Below is a set of records; restate each one word for word.

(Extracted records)
-------------------------
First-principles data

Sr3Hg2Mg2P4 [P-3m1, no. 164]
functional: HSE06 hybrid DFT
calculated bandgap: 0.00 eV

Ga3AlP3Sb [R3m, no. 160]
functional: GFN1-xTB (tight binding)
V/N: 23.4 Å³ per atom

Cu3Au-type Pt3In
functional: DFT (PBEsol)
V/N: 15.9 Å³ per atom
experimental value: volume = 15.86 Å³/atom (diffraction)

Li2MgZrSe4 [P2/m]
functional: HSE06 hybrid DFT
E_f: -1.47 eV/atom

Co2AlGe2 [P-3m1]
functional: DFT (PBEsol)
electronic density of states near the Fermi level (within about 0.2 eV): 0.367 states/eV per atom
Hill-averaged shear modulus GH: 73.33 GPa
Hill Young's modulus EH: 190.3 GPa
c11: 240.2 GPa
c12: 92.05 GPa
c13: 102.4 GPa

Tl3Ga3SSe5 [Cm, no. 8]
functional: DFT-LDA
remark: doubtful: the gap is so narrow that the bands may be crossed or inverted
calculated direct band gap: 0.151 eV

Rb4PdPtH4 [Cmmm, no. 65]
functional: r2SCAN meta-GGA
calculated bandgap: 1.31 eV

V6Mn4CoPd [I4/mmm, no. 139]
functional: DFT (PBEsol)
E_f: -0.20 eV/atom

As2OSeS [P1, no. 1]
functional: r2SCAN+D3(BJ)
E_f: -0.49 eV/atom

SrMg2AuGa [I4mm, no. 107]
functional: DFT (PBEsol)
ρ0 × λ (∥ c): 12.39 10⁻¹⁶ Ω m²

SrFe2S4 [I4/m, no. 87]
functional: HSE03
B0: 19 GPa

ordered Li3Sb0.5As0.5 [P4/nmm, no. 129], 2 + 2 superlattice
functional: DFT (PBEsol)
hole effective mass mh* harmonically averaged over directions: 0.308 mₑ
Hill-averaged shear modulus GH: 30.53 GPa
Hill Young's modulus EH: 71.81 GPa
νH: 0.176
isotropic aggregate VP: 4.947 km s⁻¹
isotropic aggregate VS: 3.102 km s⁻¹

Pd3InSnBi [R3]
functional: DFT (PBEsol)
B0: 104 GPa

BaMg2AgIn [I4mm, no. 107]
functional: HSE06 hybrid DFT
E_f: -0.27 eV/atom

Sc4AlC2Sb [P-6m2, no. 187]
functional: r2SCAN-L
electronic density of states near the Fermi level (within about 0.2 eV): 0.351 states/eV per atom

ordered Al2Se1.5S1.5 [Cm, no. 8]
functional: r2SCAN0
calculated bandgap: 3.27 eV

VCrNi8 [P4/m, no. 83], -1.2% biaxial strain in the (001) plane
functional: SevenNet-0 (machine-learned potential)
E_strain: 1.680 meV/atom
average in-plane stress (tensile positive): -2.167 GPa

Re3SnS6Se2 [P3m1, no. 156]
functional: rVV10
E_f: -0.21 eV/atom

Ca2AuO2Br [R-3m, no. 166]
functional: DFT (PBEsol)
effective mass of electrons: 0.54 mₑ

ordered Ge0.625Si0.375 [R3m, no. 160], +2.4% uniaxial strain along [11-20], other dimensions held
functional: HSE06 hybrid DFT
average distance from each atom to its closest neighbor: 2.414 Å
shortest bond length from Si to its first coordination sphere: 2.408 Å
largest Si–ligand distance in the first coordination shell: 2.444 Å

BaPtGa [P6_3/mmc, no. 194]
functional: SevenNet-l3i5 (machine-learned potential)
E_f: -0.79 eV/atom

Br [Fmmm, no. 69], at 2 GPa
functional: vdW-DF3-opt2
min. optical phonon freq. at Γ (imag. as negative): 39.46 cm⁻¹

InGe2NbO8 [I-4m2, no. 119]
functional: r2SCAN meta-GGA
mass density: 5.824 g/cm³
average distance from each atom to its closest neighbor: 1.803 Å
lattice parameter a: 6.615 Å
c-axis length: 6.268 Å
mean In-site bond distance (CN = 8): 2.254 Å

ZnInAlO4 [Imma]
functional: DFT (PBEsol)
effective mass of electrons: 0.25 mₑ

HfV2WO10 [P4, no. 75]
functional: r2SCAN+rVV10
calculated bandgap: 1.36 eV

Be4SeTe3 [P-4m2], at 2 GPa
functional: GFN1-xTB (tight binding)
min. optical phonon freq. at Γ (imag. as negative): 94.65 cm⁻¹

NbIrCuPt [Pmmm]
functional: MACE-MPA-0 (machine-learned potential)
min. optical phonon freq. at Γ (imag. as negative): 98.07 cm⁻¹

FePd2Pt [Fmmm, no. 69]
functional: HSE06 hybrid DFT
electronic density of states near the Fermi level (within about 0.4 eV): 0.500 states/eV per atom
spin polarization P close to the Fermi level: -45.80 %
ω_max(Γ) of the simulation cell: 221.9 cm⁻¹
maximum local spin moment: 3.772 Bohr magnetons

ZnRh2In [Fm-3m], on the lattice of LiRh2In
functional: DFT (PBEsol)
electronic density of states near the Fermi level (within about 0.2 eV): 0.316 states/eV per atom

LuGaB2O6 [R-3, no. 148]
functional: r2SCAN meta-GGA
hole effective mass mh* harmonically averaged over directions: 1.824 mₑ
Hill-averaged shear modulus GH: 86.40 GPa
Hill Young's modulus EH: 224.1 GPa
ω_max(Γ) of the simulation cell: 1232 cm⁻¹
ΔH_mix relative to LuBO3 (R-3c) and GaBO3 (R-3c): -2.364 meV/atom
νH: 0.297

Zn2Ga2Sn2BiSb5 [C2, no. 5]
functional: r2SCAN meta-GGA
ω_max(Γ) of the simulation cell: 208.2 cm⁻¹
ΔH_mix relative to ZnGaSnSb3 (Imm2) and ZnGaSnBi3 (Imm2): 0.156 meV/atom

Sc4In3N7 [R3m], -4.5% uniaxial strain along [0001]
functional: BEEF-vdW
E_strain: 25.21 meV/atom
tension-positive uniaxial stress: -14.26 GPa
-------------------------
# ANSWER TO THIS PROBLEM
First-principles data

Sr3Hg2Mg2P4 [P-3m1, no. 164]
functional: HSE06 hybrid DFT
calculated bandgap: 0.00 eV

Ga3AlP3Sb [R3m, no. 160]
functional: GFN1-xTB (tight binding)
V/N: 23.4 Å³ per atom

Cu3Au-type Pt3In
functional: DFT (PBEsol)
V/N: 15.9 Å³ per atom
experimental value: volume = 15.86 Å³/atom (diffraction)

Li2MgZrSe4 [P2/m]
functional: HSE06 hybrid DFT
E_f: -1.47 eV/atom

Co2AlGe2 [P-3m1]
functional: DFT (PBEsol)
electronic density of states near the Fermi level (within about 0.2 eV): 0.367 states/eV per atom
Hill-averaged shear modulus GH: 73.33 GPa
Hill Young's modulus EH: 190.3 GPa
c11: 240.2 GPa
c12: 92.05 GPa
c13: 102.4 GPa

Tl3Ga3SSe5 [Cm, no. 8]
functional: DFT-LDA
remark: doubtful: the gap is so narrow that the bands may be crossed or inverted
calculated direct band gap: 0.151 eV

Rb4PdPtH4 [Cmmm, no. 65]
functional: r2SCAN meta-GGA
calculated bandgap: 1.31 eV

V6Mn4CoPd [I4/mmm, no. 139]
functional: DFT (PBEsol)
E_f: -0.20 eV/atom

As2OSeS [P1, no. 1]
functional: r2SCAN+D3(BJ)
E_f: -0.49 eV/atom

SrMg2AuGa [I4mm, no. 107]
functional: DFT (PBEsol)
ρ0 × λ (∥ c): 12.39 10⁻¹⁶ Ω m²

SrFe2S4 [I4/m, no. 87]
functional: HSE03
B0: 19 GPa

ordered Li3Sb0.5As0.5 [P4/nmm, no. 129], 2 + 2 superlattice
functional: DFT (PBEsol)
hole effective mass mh* harmonically averaged over directions: 0.308 mₑ
Hill-averaged shear modulus GH: 30.53 GPa
Hill Young's modulus EH: 71.81 GPa
νH: 0.176
isotropic aggregate VP: 4.947 km s⁻¹
isotropic aggregate VS: 3.102 km s⁻¹

Pd3InSnBi [R3]
functional: DFT (PBEsol)
B0: 104 GPa

BaMg2AgIn [I4mm, no. 107]
functional: HSE06 hybrid DFT
E_f: -0.27 eV/atom

Sc4AlC2Sb [P-6m2, no. 187]
functional: r2SCAN-L
electronic density of states near the Fermi level (within about 0.2 eV): 0.351 states/eV per atom

ordered Al2Se1.5S1.5 [Cm, no. 8]
functional: r2SCAN0
calculated bandgap: 3.27 eV

VCrNi8 [P4/m, no. 83], -1.2% biaxial strain in the (001) plane
functional: SevenNet-0 (machine-learned potential)
E_strain: 1.680 meV/atom
average in-plane stress (tensile positive): -2.167 GPa

Re3SnS6Se2 [P3m1, no. 156]
functional: rVV10
E_f: -0.21 eV/atom

Ca2AuO2Br [R-3m, no. 166]
functional: DFT (PBEsol)
effective mass of electrons: 0.54 mₑ

ordered Ge0.625Si0.375 [R3m, no. 160], +2.4% uniaxial strain along [11-20], other dimensions held
functional: HSE06 hybrid DFT
average distance from each atom to its closest neighbor: 2.414 Å
shortest bond length from Si to its first coordination sphere: 2.408 Å
largest Si–ligand distance in the first coordination shell: 2.444 Å

BaPtGa [P6_3/mmc, no. 194]
functional: SevenNet-l3i5 (machine-learned potential)
E_f: -0.79 eV/atom

Br [Fmmm, no. 69], at 2 GPa
functional: vdW-DF3-opt2
min. optical phonon freq. at Γ (imag. as negative): 39.46 cm⁻¹

InGe2NbO8 [I-4m2, no. 119]
functional: r2SCAN meta-GGA
mass density: 5.824 g/cm³
average distance from each atom to its closest neighbor: 1.803 Å
lattice parameter a: 6.615 Å
c-axis length: 6.268 Å
mean In-site bond distance (CN = 8): 2.254 Å

ZnInAlO4 [Imma]
functional: DFT (PBEsol)
effective mass of electrons: 0.25 mₑ

HfV2WO10 [P4, no. 75]
functional: r2SCAN+rVV10
calculated bandgap: 1.36 eV

Be4SeTe3 [P-4m2], at 2 GPa
functional: GFN1-xTB (tight binding)
min. optical phonon freq. at Γ (imag. as negative): 94.65 cm⁻¹

NbIrCuPt [Pmmm]
functional: MACE-MPA-0 (machine-learned potential)
min. optical phonon freq. at Γ (imag. as negative): 98.07 cm⁻¹

FePd2Pt [Fmmm, no. 69]
functional: HSE06 hybrid DFT
electronic density of states near the Fermi level (within about 0.4 eV): 0.500 states/eV per atom
spin polarization P close to the Fermi level: -45.80 %
ω_max(Γ) of the simulation cell: 221.9 cm⁻¹
maximum local spin moment: 3.772 Bohr magnetons

ZnRh2In [Fm-3m], on the lattice of LiRh2In
functional: DFT (PBEsol)
electronic density of states near the Fermi level (within about 0.2 eV): 0.316 states/eV per atom

LuGaB2O6 [R-3, no. 148]
functional: r2SCAN meta-GGA
hole effective mass mh* harmonically averaged over directions: 1.824 mₑ
Hill-averaged shear modulus GH: 86.40 GPa
Hill Young's modulus EH: 224.1 GPa
ω_max(Γ) of the simulation cell: 1232 cm⁻¹
ΔH_mix relative to LuBO3 (R-3c) and GaBO3 (R-3c): -2.364 meV/atom
νH: 0.297

Zn2Ga2Sn2BiSb5 [C2, no. 5]
functional: r2SCAN meta-GGA
ω_max(Γ) of the simulation cell: 208.2 cm⁻¹
ΔH_mix relative to ZnGaSnSb3 (Imm2) and ZnGaSnBi3 (Imm2): 0.156 meV/atom

Sc4In3N7 [R3m], -4.5% uniaxial strain along [0001]
functional: BEEF-vdW
E_strain: 25.21 meV/atom
tension-positive uniaxial stress: -14.26 GPa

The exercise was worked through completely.